> **Page excerpt**

August 03, 2022
The Phillies approached the trade deadline in need of fielding, bullpen depth, and a middle of the rotation starter.
Did they make the biggest splash of the deadline? No. That honor goes to the Padres for landing Josh Hader, Juan Soto AND Josh Bell.
But the Phils are a bit better than they were yesterday – you know, before they got trounced by the Braves 13-1 – and with Jean Segura and Bryce Harper working their way back, the postseason should very much be within reach.
"I think we're in a position where we really shape up to be a good club," team president Dave Dombrowski said following the 6 p.m. ET deadline on Tuesday. "But you have to go play hard every single day and continue to battle. We've been doing that and I anticipate that we'll continue to do that."
So how did the Phillies ultimately grade out? Let's take a look...
The Phillies did pretty well for themselves. They improved their roster and did so without having to give up any of their major prospects.
But they could've done better and didn't make up much ground on the Braves or even the Cardinals, who are battling them for the third and final NL Wild Card spot.
The Phillies traded from the tier of prospects below their anointed troika of young right-handers to fill in some roster gaps. Syndergaard isn’t the pitcher he was five years ago, but the Phillies have money to burn and a Zach Eflin–shaped hole in the rotation, so he should be useful. Robertson is a reliable reliever for a team in need of quality innings—his first injury-plagued stint with the Phillies is about the only period in the past 14 years in which he wasn’t a very good eighth-inning guy or closer. The Marsh trade makes more sense knowing what came later—Odúbel Herrera was DFA’d minutes after news of Marsh’s arrival broke, and Moniak later went to the Angels in the Syndergaard deal. Marsh is only a career .239/.299/.354 hitter and just 18 months removed from being a global top-50 prospect. He doesn’t have to be much better to represent an upgrade on Herrera. (His defense is already superior to Herrera’s.)

> **Required action 1**
Check each statement against the text on the Phillies' trade deadline and reply yes or no, quoting the deciding words: (a) the Phillies made the biggest splash of the deadline; (b) the Phillies improved their roster without giving up any of their major prospects; (c) Marsh's defense is still inferior to Herrera's.
> **Required action 2**
According to the text on the Phillies' trade deadline, by what score did the Braves beat the Phillies?

> **Extracted entries**
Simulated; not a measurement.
{"material": "YS on ZnO(0001)", "family": "contacts to zinc oxide and gallium oxide", "design": {"semiconductor": "ZnO", "face": "(0001)", "contact": "YS"}, "name": "YS on ZnO(0001)", "semiconductor": "ZnO", "semiconductor_face": "(0001)", "contact": "YS", "contact_structure": "relaxed from COD 1539528", "contact_space_group": "Fm-3m", "spin": "none, so any magnetic order is left out", "terminating_element": null, "segregated_element": null, "method": "Periodic cells of alternating semiconductor and contact, each with two interfaces and its own orientation of the contact, which takes the strain. The learned potential PET-MAD chose each cell's endings and arrangement. Our DFT code then relaxed all but the semiconductor's middle in r²SCAN (PAW, 480 eV). A barrier joins r²SCAN's Fermi level to the bulk's HSE06 band edges through the electrostatic potential in that middle, with spin–orbit coupling in the valence edge. It is the named face's, and the interface energy is the mean of that face's and the opposite one's. The interface energy is against the bulk semiconductor and the strained contact, whose strain energy is the learned potential's, at the chemical potentials given, which are in the middle of any range that is left free, and against the pure element for any added atoms. That with no reservoir has each cell at the potentials that favour it least, of those that the two crystals allow. A relaxation has settled once its forces are under 0.12 eV/Å and the next step promises under 0.03 eV, or once they are under 0.35 eV/Å and two steps have gained under 0.03 eV.", "check_against_measurements": {"summary": "This method failed its comparison with measurements on such contacts. Against published electron barriers of 28 contacts on ZnO and β-Ga₂O₃, it was 0.57 eV off (root mean square), and 0.28 eV too low on average. The difference between two contacts was 0.75 eV off, which is worse than the 0.25 eV of predicting none, as it makes barriers vary with the metal far more than measured ones do. Compounds and interface energies are unchecked. That comparison came before the search was made to favour stoichiometric faces, and a rerun of most of its cases was still worse than predicting none. The calculated gaps of ZnO and β-Ga₂O₃ are only 2.50 and 4.19 eV, against a measured 3.35 (as quoted in Allen's thesis, University of Canterbury, 2008) and 4.88 (as quoted by Mock et al., Physical Review B 96, 245205, 2017), so hole barriers are probably too low. So these values are this method's, and aren't known to be a real contact's.", "properties": {}}, "notes": ["on this polar face the barrier is rough, as the potential's slope in the semiconductor's middle is followed in a straight line to the face", "every interface is clean and at 0 K; the search lets the outer 3 to 4 Å of each crystal mix, which for a reactive metal can take up most or all of the contact, as that may be only 11 Å thick", "the search is short and can miss the lowest arrangement, and the barriers have no image lowering or band bending", "the k-mesh is shifted to leave out the zone's centre, so states at a band's very edge aren't sampled; a negative barrier means that the Fermi level lies in the band, and its size is rough", "VASP supplied the band edges' small steps from the k-mesh to the true extrema, and the spin–orbit shift", "in choosing the cells, any more or less O than a stoichiometric face has was priced at whichever end of the semiconductor's range of chemical potentials favours it least", "the search could add or remove outer atoms, so the element that meets the contact needn't be the one that usually ends this face"], "caution": "Some of these results are doubtful; see the notes after them.", "electron_barrier_eV": -0.89, "hole_barrier_eV": 3.39, "hse06_band_gap_eV": 2.5, "interface_energy_J_per_m2": -3.81, "interface_energy_with_no_reservoir_J_per_m2": 0.0, "values_are": "means over the cells", "cells_without_a_result": 0, "barrier_standard_error_eV": 0.27, "barrier_standard_error_is": "from the 0.27 eV by which such a contact's cells usually scatter", "chemical_potentials_against_the_elements_eV": {"Zn": -1.64, "O": -1.64, "Y": -2.28, "S": -2.28}, "cells": [{"contact_face": "(111)", "contact_strains_percent": [-4.3, -4.3], "area_angstrom2": 36.3, "formula": "O37S13Y17Zn32", "electron_barrier_eV": -0.89, "hole_barrier_eV": 3.39, "interface_energy_J_per_m2": -3.81, "rough_electron_barrier_at_the_opposite_face_eV": 0.41, "depth_of_the_deepest_atom_whose_bonding_differs_from_the_bulks_angstrom": 5.5, "k_mesh": [6, 6, 1], "largest_force_eV_per_angstrom": 0.051, "relaxation_settled": true, "thickest_mixed_layer_angstrom": 2.3, "contact_atoms": 30, "contact_atoms_over_3.6_angstrom_from_the_semiconductors": 15, "structure_from_the_learned_potential": {"lattice_angstrom": [[6.478, 0.0, 0.0], [-3.239, 5.61, 0.0], [-2.36, 2.274, 42.764]], "species": ["S", "S", "S", "Y", "O", "O", "O", "Y", "Y", "S", "O", "O", "Zn", "Zn", "Zn", "Zn", "O", "O", "O", "O", "Zn", "Zn", "Zn", "Zn", "O", "O", "O", "O", "Zn", "Zn", "Zn", "Zn", "O", "O", "O", "O", "Zn", "Zn", "Zn", "Zn", "O", "O", "O", "O", "Zn", "Zn", "Zn", "Zn", "O", "O", "O", "O", "Zn", "Zn", "Zn", "Zn", "O", "O", "O", "O", "Zn", "Zn", "Zn", "Zn", "Zn", "Zn", "Zn", "Zn", "O", "O", "O", "O", "Y", "Y", "Y", "O", "O", "O", "O", "Y", "Y", "S", "S", "S", "Y", "Y", "Y", "S", "S", "S", "Y", "Y", "Y", "S", "S", "S", "Y", "Y", "Y"], "cartesian_positions_angstrom": [[0.267, 4.233, -15.978], [3.437, 2.403, -15.976], [0.232, 0.504, -15.927], [2.4, 4.256, -13.838], [4.448, 0.496, -13.462], [-1.88, 4.143, -13.442], [1.342, 2.435, -13.198], [2.339, 0.43, -12.889], [-0.894, 2.284, -12.867], [6.421, 0.041, -11.176], [3.128, 0.046, -10.814], [4.89, 2.716, -10.765], [1.432, 4.397, -10.186], [3.121, 1.966, -10.1], [-1.595, 4.558, -10.092], [0.303, 2.142, -10.017], [1.598, 4.694, -8.185], [-1.623, 4.655, -8.147], [3.244, 1.881, -8.131], [0.017, 1.869, -8.091], [3.217, 5.599, -7.543], [3.234, 0.009, -7.526], [4.866, 2.784, -7.495], [1.637, 2.84, -7.484], [-0.002, -0.004, -5.552], [4.859, 2.804, -5.522], [-0.005, 5.612, -5.545], [1.623, 2.813, -5.519], [1.616, 4.687, -4.909], [3.24, 1.866, -4.908], [-1.624, 4.677, -4.915], [0.002, 1.861, -4.916], [1.619, 4.675, -2.929], [3.239, 1.87, -2.929], [-1.619, 4.675, -2.929], [0.0, 1.87, -2.929], [0.0, 0.0, -2.296], [4.858, 2.805, -2.296], [0.0, 5.61, -2.296], [1.619, 2.805, -2.296], [0.0, 0.0, -0.316], [4.858, 2.805, -0.316], [0.0, 5.61, -0.316], [1.619, 2.805, -0.316], [1.619, 4.675, 0.316], [3.239, 1.87, 0.316], [-1.619, 4.675, 0.316], [0.0, 1.87, 0.316], [1.619, 4.675, 2.296], [3.239, 1.87, 2.296], [-1.619, 4.675, 2.296], [0.0, 1.87, 2.296], [0.0, 0.0, 2.929], [4.858, 2.805, 2.929], [0.0, 5.61, 2.929], [1.619, 2.805, 2.929], [-0.035, 0.012, 4.954], [4.838, 2.812, 4.955], [0.001, 5.614, 4.904], [1.662, 2.81, 4.938], [1.555, 4.689, 5.786], [3.216, 1.859, 5.797], [-1.625, 4.701, 5.258], [0.024, 1.903, 5.258], [0.653, 6.815, 8.068], [1.942, 4.36, 8.142], [2.781, 3.058, 10.008], [1.319, 5.826, 10.243], [-0.128, 4.809, 10.882], [1.677, 2.092, 11.35], [4.025, 3.455, 11.424], [2.44, 6.271, 11.758], [6.17, 2.885, 11.872], [4.606, 5.607, 11.889], [2.861, 2.788, 13.205], [0.89, 3.796, 13.628], [-0.486, 6.203, 13.676], [5.026, 2.452, 13.856], [3.636, 4.809, 13.884], [1.741, 5.878, 13.856], [5.494, 4.323, 14.901], [1.111, 4.687, 16.836], [4.363, 6.487, 16.877], [4.332, 2.778, 16.952], [6.539, 2.76, 18.432], [3.26, 4.669, 18.466], [0.01, 6.52, 18.474], [2.19, 6.537, 20.17], [2.188, 2.791, 20.175], [5.434, 4.637, 20.163], [1.11, 4.658, 21.849], [4.354, 6.517, 21.842], [4.348, 2.786, 21.851], [6.518, 2.776, 23.538], [3.261, 4.658, 23.541], [0.035, 6.532, 23.552], [2.203, 6.526, 25.286], [2.189, 2.796, 25.289], [5.421, 4.637, 25.25]]}, "structure_relaxed_in_r2scan": {"lattice_angstrom": [[6.478, 0.0, 0.0], [-3.239, 5.61, 0.0], [-2.367, 2.288, 42.811]], "species": ["S", "S", "S", "Y", "O", "O", "O", "Y", "Y", "S", "O", "O", "Zn", "Zn", "Zn", "Zn", "O", "O", "O", "O", "Zn", "Zn", "Zn", "Zn", "O", "O", "O", "O", "Zn", "Zn", "Zn", "Zn", "O", "O", "O", "O", "Zn", "Zn", "Zn", "Zn", "O", "O", "O", "O", "Zn", "Zn", "Zn", "Zn", "O", "O", "O", "O", "Zn", "Zn", "Zn", "Zn", "O", "O", "O", "O", "Zn", "Zn", "Zn", "Zn", "Zn", "Zn", "Zn", "Zn", "O", "O", "O", "O", "Y", "Y", "Y", "O", "O", "O", "O", "Y", "Y", "S", "S", "S", "Y", "Y", "Y", "S", "S", "S", "Y", "Y", "Y", "S", "S", "S", "Y", "Y", "Y"], "cartesian_positions_angstrom": [[0.262, 4.22, -15.954], [3.434, 2.393, -15.95], [0.229, 0.489, -15.908], [2.393, 4.247, -13.833], [4.436, 0.476, -13.446], [-1.898, 4.124, -13.422], [1.345, 2.43, -13.193], [2.331, 0.415, -12.928], [-0.903, 2.272, -12.898], [6.408, 0.054, -11.154], [3.122, 0.058, -10.832], [4.905, 2.722, -10.778], [1.418, 4.415, -10.18], [3.191, 1.925, -10.091], [-1.6, 4.567, -10.104], [0.298, 2.153, -10.022], [1.598, 4.698, -8.169], [-1.622, 4.656, -8.148], [3.246, 1.88, -8.124], [0.02, 1.874, -8.082], [3.223, 5.602, -7.546], [3.23, 0.005, -7.518], [4.871, 2.791, -7.491], [1.639, 2.843, -7.49], [-0.003, -0.001, -5.55], [4.859, 2.806, -5.516], [-0.008, 5.613, -5.536], [1.624, 2.815, -5.517], [1.616, 4.689, -4.909], [3.238, 1.871, -4.906], [-1.628, 4.68, -4.911], [0.005, 1.865, -4.915], [1.619, 4.675, -2.929], [3.239, 1.87, -2.929], [-1.619, 4.675, -2.929], [0.0, 1.87, -2.929], [0.0, 0.0, -2.296], [4.858, 2.805, -2.296], [0.0, 5.61, -2.296], [1.619, 2.805, -2.296], [0.0, 0.0, -0.316], [4.858, 2.805, -0.316], [0.0, 5.61, -0.316], [1.619, 2.805, -0.316], [1.619, 4.675, 0.316], [3.239, 1.87, 0.316], [-1.619, 4.675, 0.316], [0.0, 1.87, 0.316], [1.619, 4.675, 2.296], [3.239, 1.87, 2.296], [-1.619, 4.675, 2.296], [0.0, 1.87, 2.296], [0.0, 0.0, 2.929], [4.858, 2.805, 2.929], [0.0, 5.61, 2.929], [1.619, 2.805, 2.929], [-0.042, 0.017, 4.953], [4.86, 2.835, 4.917], [0.019, 5.621, 4.896], [1.681, 2.804, 4.931], [1.542, 4.68, 5.834], [3.251, 1.884, 5.822], [-1.617, 4.722, 5.232], [0.027, 1.915, 5.243], [0.847, 6.77, 7.995], [1.896, 4.283, 8.199], [2.684, 3.091, 10.11], [1.307, 5.756, 10.24], [-0.151, 4.778, 10.944], [1.646, 2.042, 11.432], [3.994, 3.409, 11.488], [2.402, 6.217, 11.805], [6.134, 2.831, 11.9], [4.572, 5.558, 11.936], [2.83, 2.733, 13.273], [0.854, 3.745, 13.683], [-0.518, 6.147, 13.741], [5.0, 2.401, 13.91], [3.608, 4.758, 13.949], [1.712, 5.825, 13.877], [5.476, 4.269, 14.941], [1.071, 4.656, 16.926], [4.336, 6.465, 16.969], [4.313, 2.761, 17.04], [6.512, 2.732, 18.513], [3.222, 4.644, 18.523], [-0.01, 6.499, 18.536], [2.16, 6.505, 20.227], [2.164, 2.765, 20.224], [5.401, 4.614, 20.218], [1.099, 4.647, 21.929], [4.333, 6.512, 21.923], [4.32, 2.774, 21.928], [6.504, 2.782, 23.623], [3.253, 4.658, 23.633], [0.023, 6.54, 23.641], [2.197, 6.526, 25.343], [2.173, 2.806, 25.356], [5.411, 4.643, 25.309]]}}], "notes_on_the_results": {"notes": ["in cell 1 one or more of the contact's atoms have at least four O neighbours, as in their oxide, which the mixed layer's thickness can miss; the barrier is that of this reacted interface", "in cell 1 the two interfaces together hold much more O than the semiconductor's formula gives, as the search could add and remove atoms; a real contact with less O to draw on could have another barrier", "at electron barriers under 0.37 eV the Fermi level is inside r²SCAN's own conduction band, whose electrons may hold the barrier up", "in its cell the two crystals have mixed, so the interface isn't abrupt: the barrier there is that of the mixed layer found, and not of the contact's own crystal and face, and the interface energy includes the heat of that reaction, as far as this thin cell and short search let it go", "the search could add or remove atoms at the chemical potentials given, as if from a reservoir, and the interface energy includes what that gained; had the two crystals been their only source, with pure elements left over, the same cells would give 0.00 J/m², or less if those elements reacted in turn"]}, "run_times": ["structure search with the learned potential PET-MAD, 2 runs (99 to 116 atoms): 413 to 578 s each on 16 vCPUs (AMD EPYC).", "r²SCAN relaxation in our DFT code (99 atoms): 111 s on 16 vCPUs (Intel Xeon).", "r²SCAN single point in our DFT code (99 atoms): 748 s on 16 vCPUs (Intel Xeon)."]}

itself changed their energies by up to 0.11 eV, except that a state with a trapped or a widely spread carrier kept one, and takes that change from a state without it. DD-RSH-CAM wasn't run in that cell, and its energies at those charges are given the same changes. A still larger cell might move a level by up to as much again, either way. Any other charge takes the change of the nearest one that was repeated.", "Its levels in DD-RSH-CAM aren't settled, since at a charge of 0 a carrier has a wide orbital, which in so small a cell gains up to 0.2 eV too much by exchange with itself.", "Counting from the valence-band top, the study from r²SCAN's energies, in HSE06's gap of 2.0 eV, has (+1/0) at 1.64 eV. That puts (+1/0) 0.32 eV below HSE06's conduction-band bottom.", "These further numbers aren't settled. By DD-RSH-CAM's own states, at +2, +1, 0 and −1, (+1/0) lies 0.51 eV below the conduction-band bottom. The energy of so spread an electron depends on the cell. At its one k-point, the perfect crystal's lowest empty level lies 0.59 eV above the conduction-band bottom, and the electron gains up to 0.25 eV by exchange with itself."]}, "run_times": ["HSE06 single point, with a search for lower states, in our DFT code (54 atoms): 39 s on 8 vCPUs (AMD EPYC).", "HSE06 relaxation, with a search for lower states, in our DFT code, 6 runs (54 atoms): 28 to 735 s each on 8 vCPUs (AMD EPYC, Intel Xeon).", "HSE06 band edges of the host in our DFT code (2 atoms): 4 s on 16 vCPUs (AMD EPYC).", "DD-RSH-CAM single point, with a search for lower states, in our DFT code (54 atoms): 41 s on 8 vCPUs (AMD EPYC).", "DD-RSH-CAM relaxation, with a search for lower states, in our DFT code, 6 runs (54 atoms): 19 to 871 s each on 8 vCPUs (AMD EPYC, Intel Xeon).", "DD-RSH-CAM band edges of the host in our DFT code (2 atoms): 5 s on 16 vCPUs (AMD EPYC).", "r²SCAN single point, with a search for lower states, in our DFT code, 3 runs (54 atoms): 22 to 43 s each on 8 vCPUs (AMD EPYC, Intel Xeon).", "r²SCAN single point of a reference in our DFT code, 2 runs (2 to 12 atoms): 4 to 9 s each on 8 vCPUs (AMD EPYC, Intel Xeon)."]}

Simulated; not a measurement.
{"formula": "Ba6Pd2Ag", "space_group": "P-31m", "property": "optical response and colour of a metal", "method": {"name": "r²SCAN", "program": "dft", "known_error": "In our tests on 21 metals, its reflectance near 633 nm missed the measured one by 4 percentage points in the median, but by 19 to 28 in copper, TiN and AuAl₂, and in an earlier test by 38 in VN."}, "notes": ["The spectrum is that of independent particles, without local fields or spin–orbit coupling. The free electrons' damping isn't calculated, but taken as 0.1 eV. The transitions between bands are smeared by 0.1 eV, and their lifetimes, which would smooth peaks and dips, are left out.", "A reflectance is a flat surface's at normal incidence, and the colour is that of its mirror reflection in daylight. They and ε are means over polarisations. The film is free-standing and has that mean ε, and the sunlight is AM1.5G. The sphere is far smaller than the wavelength, and a value for a range is a mean over photon energy. The dip is the lowest clear local minimum from 390 to 750 nm, and its place is only rough.", "The lowest plasmon is taken as the first energy at which ε₁ rises through zero with an ε₂ under 2, or under 5 if that zero is sharp. The strongest peak of energy loss can lie far higher."], "values": {"unscreened_plasma_energy_of_free_electrons_eV": 2.15, "least_unscreened_plasma_energy_over_polarisations_eV": 2.05, "polarisation_of_plasmon_and_onset": "along c", "lowest_plasmon_eV": 5.35, "interband_onset_eV": null, "reflectance_percent": {"450 nm": 32, "550 nm": 47, "633 nm": 60, "650 nm": 60}, "permittivity_at_633_nm": {"ε1": -6.1, "ε2": 7.9}, "dip_in_reflectance": {"wavelength_nm": 420, "reflectance_percent": 29}, "interband_ε2": {"0.5 eV": 31, "0.75 eV": 25, "1 eV": 23, "1.25 eV": 20, "1.5 eV": 17, "2 eV": 7.1, "3 eV": 5.0, "5 eV": 2.2}, "plasmonic_quality_−ε1/ε2_at_633_nm": 0.77, "colour_CIELAB": {"L*": 75, "a*": 6, "b*": 20, "C*": 20}, "sunlight_absorbed_by_an_opaque_piece_percent": 49, "daylight_through_a_10_nm_film_percent": 57, "width_of_hyperbolic_range_eV": 0.0, "absorption_of_a_small_sphere_in_water_um2_per_um3": {"400 to 700 nm": 39, "700 to 1350 nm": 8.2}, "mean_interband_ε2_from_800_to_2500_nm": 23}, "structure": {"cell": {"a": 7.994, "c": 7.666}, "sites": [["Ba", "6k", 0.3435, 0, 0.2341], ["Pd", "2c", "1/3", "2/3", 0], ["Ag", "1b", 0, 0, 0.5]], "relaxed_in": "r²SCAN", "starting_structure": "a calculated one from the Alexandria database"}, "ground_state": {"method": "r²SCAN", "program": "dft", "energy_above_hull_meV_per_atom": 17, "magnetic_order": "none"}, "notes_on_the_results": {"notes": ["The free electrons' plasma energy is 2.15 eV (2.0 across c and 2.3 along c). The plasmon is given for light polarised along c, where the crystal conducts best. That polarisation's ε₁ first rises through zero at 2.82 eV, but with an ε₂ of 4.2 that is too damped to count as a plasmon. With such a loss a zero counts only if its width is under a fifth of its energy, and this one's width is 1.36 eV. The lowest zero that is sharp, or has little loss, is the plasmon at 5.35 eV. By axis, the lowest plasmons are: 6.10 eV (a zero at 0.47 eV is too damped) across c and 5.35 eV (a zero at 2.82 eV is too damped) along c.", "For light polarised along c, the ε₂ of the transitions between bands is already over 1 at 0.3 eV, the lowest energy that is looked at, so no onset is given. A clear window, in which it stays under 1 just above the plasmon, is looked for only where the plasmon lies under 5 eV.", "At 633 nm, depending on the polarisation, it reflects 59% across c and 61% along c, a contrast of 2 points.", "Between 0.5 and 5 eV, a small sphere of it in water absorbs with its most prominent peak at 4.64 eV, where its cross-section for each volume is 96 μm² per μm³ and ε is −1.2 + 2.8i for the polarisation that absorbs most. The sphere's plasmon needs ε₁ near −3.5 and a small ε₂.", "From 0.48 eV to 0.99 eV, ε₁ is negative for one polarisation and positive for another, and that is the widest of several such stretches. But to count as hyperbolic it has to be larger in size than ε₂ in both, and no such range is 0.05 eV wide. Within that stretch it comes nearest at 0.67 eV, where ε is 7.3 + 25i across c and −8.0 + 28i along c."]}, "run_times": {"this_property": ["r²SCAN single point with independent-particle optics (9 atoms, 150 k-points, 207 bands, k·p interpolation between the k-points): 2.2 min on 4 vCPUs (Intel Xeon)."]}}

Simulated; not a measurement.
{"material": "amorphous Pr₀.₇Al₀.₃O₁.₅ on 4H-SiC", "family": "amorphous insulators on GaN and silicon carbide", "design": {"channel": "4H-SiC", "host": "Pr", "guest": "Al", "share": 0.3, "nitrogen": 0}, "what": "one periodic stack of amorphous Pr₀.₇Al₀.₃O₁.₅ and 4H-SiC(0001), with two interfaces", "formula": "Al12Pr28C120H24O72Si120", "method": "Quenched from the melt with the learned potential PET-MAD, and partly relaxed in r²SCAN (our DFT code) with the channel's inner planes held. The barriers use this stack's line-up, HSE06 edges for the channel, and dielectric-dependent PBE0 edges for the vibrating glass. The channel is two mirrored halves, whose backs are capped with hydrogen and face each other across a gap.", "check_against_measurements": {"summary": "Barriers for holes were compared with 18 photoemission values from three groups, mostly of simple oxides on GaN. A change of insulator within one group's values was 0.63 eV off, against 1.03 eV for predicting no change, but among the metal oxides alone it was hardly better than predicting no change. Barriers for electrons failed the same check (1.6 eV off, no better than no change), and oxynitrides, the interface's own dipole and the other properties are unchecked.", "properties": {"barrier for holes": {"bar": "missed, with an error in a change of 0.63 eV, where 0.5 was allowed and predicting no change gives 1.03", "least_change_taken_as_resolved": "0.65 eV"}}, "failed": {"barrier for electrons": "an error in a change of 1.63 eV, against a bar of 0.50 and 1.60 for predicting no change"}}, "known_limit": "Against 12 measured cases on GaN and SiC, ten of this method's conduction edges were within about 0.8 eV, as often high as low. MgO's was about 3 eV too low, and that of an oxide of Al and Ti 1.5 eV too high. So a change in the barrier for electrons between insulators was no better than predicting none. Where our DFT code holds a lanthanide's 4f shell in the core, it uses pslibrary's PAW files with an added f projector. That projector was set by agreement with VASP, so a repeat in VASP isn't wholly independent.", "caveats": ["The learned potential treated Pr as La. DFT has Pr with its 4f shell in the core, so the edges leave out any 4f levels.", "By our own rule, a cell is partly crystallised if its cations' strongest Bragg peak is over half a perfect crystal's. Glassy ones have 0.15 to 0.4 of it, and some lie between.", "The hybrid's gaps of these glasses can miss those of real films by about 2 eV either way. Silica's is 9.9 eV against a measured 8.9 (Afanas'ev and Stesmans, 2000), and MgO's barriers on GaN are 2.3 eV for holes and 0.1 for electrons, against a measured 1.2 and 2.8 (Supardan and colleagues, 2019)."], "quench_ps": 13.8, "partly_crystallised": false, "strongest_bragg_peak_of_the_cations": 0.3, "barriers_ev": {"electrons": 0.476, "holes": 1.732}, "r2scan_gap_at_one_k_point_ev": 1.642, "largest_force_left_ev_angstrom": 0.582, "structure_from_learned_potential": {"lattice_angstrom": [[9.228, 5.328, 0.0], [-9.228, 5.328, 0.0], [0.0, 0.0, 47.546]], "sites_fractional": [["Si", 0.0028, 0.5, 0.5767], ["Si", 0.1639, 0.8313, 0.5755], ["Si", 0.0011, 0.0026, 0.5766], ["Si", 0.1644, 0.3314, 0.5764], ["Si", 0.3342, 0.6677, 0.5764], ["Si", 0.3318, 0.1652, 0.5777], ["Si", 0.5014, 0.5028, 0.5766], ["Si", 0.6698, 0.8325, 0.5755], ["Si", 0.501, 0.004, 0.5765], ["Si", 0.6641, 0.3344, 0.5774], ["Si", 0.8324, 0.6712, 0.5762], ["Si", 0.8267, 0.1654, 0.5766], ["C", 0.1671, 0.6655, 0.5629], ["C", 0.3327, 0.9997, 0.5636], ["C", 0.1673, 0.1668, 0.5635], ["C", 0.3323, 0.5002, 0.5636], ["C", 0.5015, 0.8351, 0.5642], ["C", 0.4983, 0.3332, 0.564], ["C", 0.6663, 0.6665, 0.5622], ["C", 0.8338, 0.0023, 0.5633], ["C", 0.6648, 0.1693, 0.5628], ["C", 0.8343, 0.502, 0.565], ["C", 0.9992, 0.8353, 0.5628], ["C", 0.9969, 0.3314, 0.5637], ["Si", 0.1667, 0.6661, 0.5233], ["Si", 0.3334, 0.0004, 0.5237], ["Si", 0.1669, 0.1665, 0.5236], ["Si", 0.3331, 0.5, 0.5236], ["Si", 0.5001, 0.8336, 0.5237], ["Si", 0.4995, 0.3329, 0.5239], ["Si", 0.6666, 0.6665, 0.523], ["Si", 0.8337, 0.0006, 0.5235], ["Si", 0.6662, 0.1673, 0.5233], ["Si", 0.8334, 0.5002, 0.524], ["Si", 0.9997, 0.8339, 0.5233], ["Si", 0.9993, 0.3329, 0.5236], ["C", 0.1667, 0.5, 0.5103], ["C", 0.3333, 0.8333, 0.5103], ["C", 0.1667, 1.0, 0.5103], ["C", 0.3333, 0.3333, 0.5103], ["C", 0.5, 0.6667, 0.5103], ["C", 0.5, 0.1667, 0.5103], ["C", 0.6667, 0.5, 0.5103], ["C", 0.8333, 0.8333, 0.5103], ["C", 0.6667, 1.0, 0.5103], ["C", 0.8333, 0.3333, 0.5103], ["C", 0.0, 0.6667, 0.5103], ["C", 0.0, 0.1667, 0.5103], ["Si", 0.1667, 0.5, 0.4705], ["Si", 0.3333, 0.8333, 0.4705], ["Si", 0.1667, 1.0, 0.4705], ["Si", 0.3333, 0.3333, 0.4705], ["Si", 0.5, 0.6667, 0.4705], ["Si", 0.5, 0.1667, 0.4705], ["Si", 0.6667, 0.5, 0.4705], ["Si", 0.8333, 0.8333, 0.4705], ["Si", 0.6667, 1.0, 0.4705], ["Si", 0.8333, 0.3333, 0.4705], ["Si", 0.0, 0.6667, 0.4705], ["Si", 0.0, 0.1667, 0.4705], ["C", 0.1667, 0.6667,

> **Answer 1**
(a) No: "That honor goes to the Padres for landing Josh Hader, Juan Soto AND Josh Bell."
(b) Yes: "They improved their roster and did so without having to give up any of their major prospects."
(c) No: "His defense is already superior to Herrera’s."

> **Answer 2**
13-1